I’d like to imagine that she wants to say “home” too, but she needs to be fair to her father. His house is supposed to be “home” now as well.
She has two homes now, we’ve told her enthusiastically. There’s mommy’s home and daddy’s home. This is supposed to be comforting, but it actually just begs the question: Does she have a home?
Even the little ones have noticed. We run errands in the minivan, and when we follow the familiar path back home, they shout, “Mommy’s house!” Not “Our house.” Not “We’re home!”
This troubles me, and yet I find myself doing things which only make the situation worse. “Let’s pick up all the toys,” I demand in the half-hour before I drive them to their father’s place for an overnight visit.

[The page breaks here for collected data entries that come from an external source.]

Relaxed structures from a DFT study of N at the Σ3 (112)[1-10] symmetric tilt grain boundary (coherent twin) in bcc Mo

They can include metastable forms and reference structures, such as a clean host or a free molecule. Learned potentials proposed many of the starting structures, and made any amorphous part.

A bicrystal and its third vector (Mo120N), relaxed in r2SCAN:
121
Lattice="8.9117 0 0 4.4559 8.186 -0.0004 0 -0.0014 25.9404" pbc="T T T"
Mo 2.221 0.465 0.001
Mo 6.68 0.465 0.001
Mo 2.222 3.194 0.001
Mo 6.679 3.194 0.001
Mo 6.674 5.92 0.001
Mo 11.138 5.92 0.001
Mo 4.451 2.263 1.364
Mo 8.906 2.268 1.366
Mo 4.451 4.993 1.363
Mo 8.906 4.995 1.361
Mo 4.451 7.723 1.363
Mo 8.906 7.721 1.364
Mo 2.224 1.368 2.615
Mo 6.677 1.368 2.615
Mo 6.676 4.098 2.613
Mo 11.137 4.098 2.613
Mo 6.678 6.828 2.614
Mo 11.135 6.828 2.614
Mo 4.451 0.444 3.897
Mo 8.907 0.445 3.902
Mo 4.451 3.172 3.904
Mo 8.907 3.172 3.896
Mo 4.451 5.901 3.901
Mo 8.907 5.899 3.9
Mo 2.224 2.264 5.18
Mo 6.679 2.264 5.18
Mo 6.681 4.993 5.178
Mo 11.134 4.993 5.178
Mo 6.679 7.722 5.18
Mo 11.135 7.722 5.18
Mo 4.452 1.359 6.477
Mo 8.908 1.359 6.464
Mo 4.452 4.087 6.471
Mo 8.908 4.084 6.47
Mo 4.452 6.813 6.469
Mo 8.908 6.82 6.467
Mo 2.224 0.448 7.762
Mo 6.681 0.448 7.762
Mo 2.226 3.182 7.762
Mo 6.678 3.182 7.762
Mo 6.68 5.909 7.761
Mo 11.136 5.909 7.761
Mo 8.908 2.263 9.05
Mo 4.452 5 9.05
Mo 8.908 5.019 9.015
Mo 4.452 7.717 9.029
Mo 8.908 7.739 9.05
Mo 4.452 2.271 9.051
Mo 2.228 1.349 10.326
Mo 6.677 1.349 10.326
Mo 2.234 4.083 10.328
Mo 6.672 4.083 10.328
Mo 6.68 6.801 10.342
Mo 11.138 6.801 10.342
Mo 8.909 3.31 11.492
Mo 8.909 0.399 11.562
Mo 4.453 0.465 11.605
Mo 4.453 3.156 11.62
Mo 4.453 5.891 11.6
Mo 8.909 5.94 11.583
N 8.908 1.928 12.971
Mo 2.177 2.182 12.971
Mo 6.729 2.181 12.971
Mo 6.682 4.964 12.971
Mo 11.136 4.964 12.971
Mo 6.707 7.646 12.972
Mo 11.11 7.646 12.972
Mo 4.453 0.463 14.338
Mo 4.453 3.155 14.322
Mo 4.453 5.89 14.343
Mo 8.909 0.398 14.38
Mo 8.909 5.939 14.359
Mo 8.909 3.309 14.451
Mo 2.228 1.348 15.616
Mo 6.677 1.348 15.616
Mo 2.234 4.082 15.615
Mo 6.672 4.082 15.615
Mo 6.68 6.801 15.601
Mo 11.138 6.801 15.601
Mo 4.453 2.271 16.892
Mo 8.908 2.263 16.893
Mo 4.453 4.999 16.893
Mo 8.908 5.018 16.928
Mo 4.453 7.716 16.913
Mo 8.908 7.739 16.893
Mo 2.224 0.448 18.181
Mo 6.681 0.448 18.181
Mo 2.226 3.182 18.18
Mo 6.678 3.182 18.18
Mo 6.68 5.908 18.182
Mo 11.136 5.908 18.182
Mo 4.452 1.359 19.466
Mo 8.908 1.359 19.479
Mo 4.452 4.087 19.471
Mo 8.908 4.084 19.472
Mo 4.452 6.813 19.473
Mo 8.908 6.82 19.475
Mo 2.224 2.263 20.763
Mo 6.679 2.263 20.763
Mo 6.681 4.993 20.765
Mo 11.134 4.993 20.765
Mo 6.679 7.722 20.762
Mo 11.135 7.722 20.762
Mo 4.451 0.443 22.046
Mo 8.907 0.444 22.041
Mo 4.451 3.171 22.039
Mo 8.907 3.171 22.047
Mo 4.451 5.9 22.041
Mo 8.907 5.898 22.043
Mo 2.224 1.367 23.327
Mo 6.677 1.367 23.327
Mo 6.676 4.096 23.33
Mo 11.137 4.096 23.33
Mo 6.678 6.827 23.329
Mo 11.135 6.827 23.329
Mo 4.451 2.262 24.579
Mo 8.906 2.267 24.576
Mo 4.451 4.992 24.579
Mo 8.906 4.994 24.582
Mo 4.451 7.722 24.58
Mo 8.906 7.72 24.579

A bicrystal and its third vector (Mo60N), relaxed in r2SCAN:
61
Lattice="4.4559 2.7287 0 -4.4559 5.4573 -0.0001 0.0001 -0.0005 26.001" pbc="T T T"
Mo -2.223 3.204 0.001
Mo 2.233 3.206 0.001
Mo -2.221 5.934 0.001
Mo 0.004 2.278 1.363
Mo 0.003 5.006 1.36
Mo 0.005 7.736 1.361
Mo 2.233 1.38 2.613
Mo -2.225 4.109 2.612
Mo 2.23 4.111 2.612
Mo 0.002 0.455 3.899
Mo 0.001 3.183 3.897
Mo 0.001 5.91 3.9
Mo 2.228 2.274 5.177
Mo -2.228 5.001 5.177
Mo 2.229 5.001 5.18
Mo 0.001 1.365 6.464
Mo -0.001 4.094 6.471
Mo -0.003 6.825 6.466
Mo -2.229 3.182 7.759
Mo 2.225 3.183 7.76
Mo -2.234 5.908 7.76
Mo -0.007 5.019 9.026
Mo -0.006 7.719 9.033
Mo -0.002 2.268 9.051
Mo -2.24 4.084 10.346
Mo 2.224 4.085 10.325
Mo -2.23 6.804 10.333
Mo 0.009 3.291 11.509
Mo -0.02 0.399 11.592
Mo 0.006 5.921 11.623
N -0.017 1.919 13.001
Mo 2.156 2.104 13.001
Mo -2.193 4.907 13.001
Mo 2.275 4.894 13.001
Mo -0.02 0.4 14.41
Mo 0.006 5.921 14.38
Mo 0.009 3.291 14.494
Mo -2.24 4.084 15.657
Mo 2.224 4.086 15.677
Mo -2.23 6.804 15.67
Mo -0.002 2.269 16.951
Mo -0.007 5.019 16.977
Mo -0.006 7.719 16.97
Mo -2.229 3.183 18.244
Mo 2.225 3.183 18.242
Mo -2.233 5.909 18.242
Mo 0.001 1.365 19.538
Mo -0.001 4.095 19.532
Mo -0.003 6.825 19.537
Mo 2.228 2.274 20.826
Mo -2.228 5.001 20.825
Mo 2.229 5.001 20.823
Mo 0.002 0.455 22.103
Mo 0.001 3.184 22.105
Mo 0.001 5.91 22.102
Mo 2.233 1.38 23.389
Mo -2.225 4.109 23.39
Mo 2.23 4.111 23.391
Mo 0.004 2.278 24.639
Mo 0.003 5.006 24.642
Mo 0.005 7.736 24.642

A bicrystal and its third vector (Mo20N), relaxed in r2SCAN:
21
Lattice="4.4559 0 0 0 2.7287 0.0003 -0.0001 0.0025 26.3207" pbc="T T T"
Mo 2.223 0.47 0.001
Mo 4.451 2.276 1.356
Mo 2.223 1.378 2.617
Mo 4.451 0.46 3.903
Mo 2.223 2.279 5.184
Mo 4.451 1.38 6.467
Mo 2.223 0.459 7.769
Mo 4.451 2.286 9.034
Mo 2.223 1.373 10.358
Mo 4.451 0.483 11.578
N 0.005 1.892 13.161
Mo 2.223 1.992 13.161
Mo 4.451 0.484 14.745
Mo 2.223 1.374 15.965
Mo 4.451 2.286 17.289
Mo 2.223 0.46 18.554
Mo 4.451 1.38 19.855
Mo 2.223 2.28 21.139
Mo 4.451 0.46 22.42
Mo 2.223 1.379 23.706
Mo 4.451 2.276 24.966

I want the place picked up partially so that I can clean, but also so that I don’t have to deal with their mess when they aren’t here. Does this send the message that I’m pushing them out? How could it not?
The hours when they are away let me pretend that I am free; that I have responsibilities to nothing but my own work. I both love this and hate it. I cannot imagine how I ever could have had this kind of concentrated alone while married to the stb-ex or any other man.
I envy those couples who seem to have the whole togetherness thing worked out. The ones who happily get up together on a Saturday morning and spend the whole day together: fixing breakfast, going on outings, doing chores, playing with children.
The stb-ex and I never managed that sort of thing. If we were together managing kids, he would sit back and do nothing while I directed the action. Then he’d need his own “free time” to rest or work; the only way I could get the larger household jobs done was to demand my own chunks of “free time” as well. We negotiated our free time well enough that we had practically no time together as a complete family.
This set up such an awful dynamic, but it was a dynamic I couldn’t break us out of.
And now that dynamic applies not only to time but also to space. I hate the idea that they feel like they don’t belong in either house, or that either house doesn’t belong to them. One house plus one house, in this case at least, has added up to zero houses.
Anyone else dealt with this situation? Suggestions, thoughts and advice will be greatly appreciated.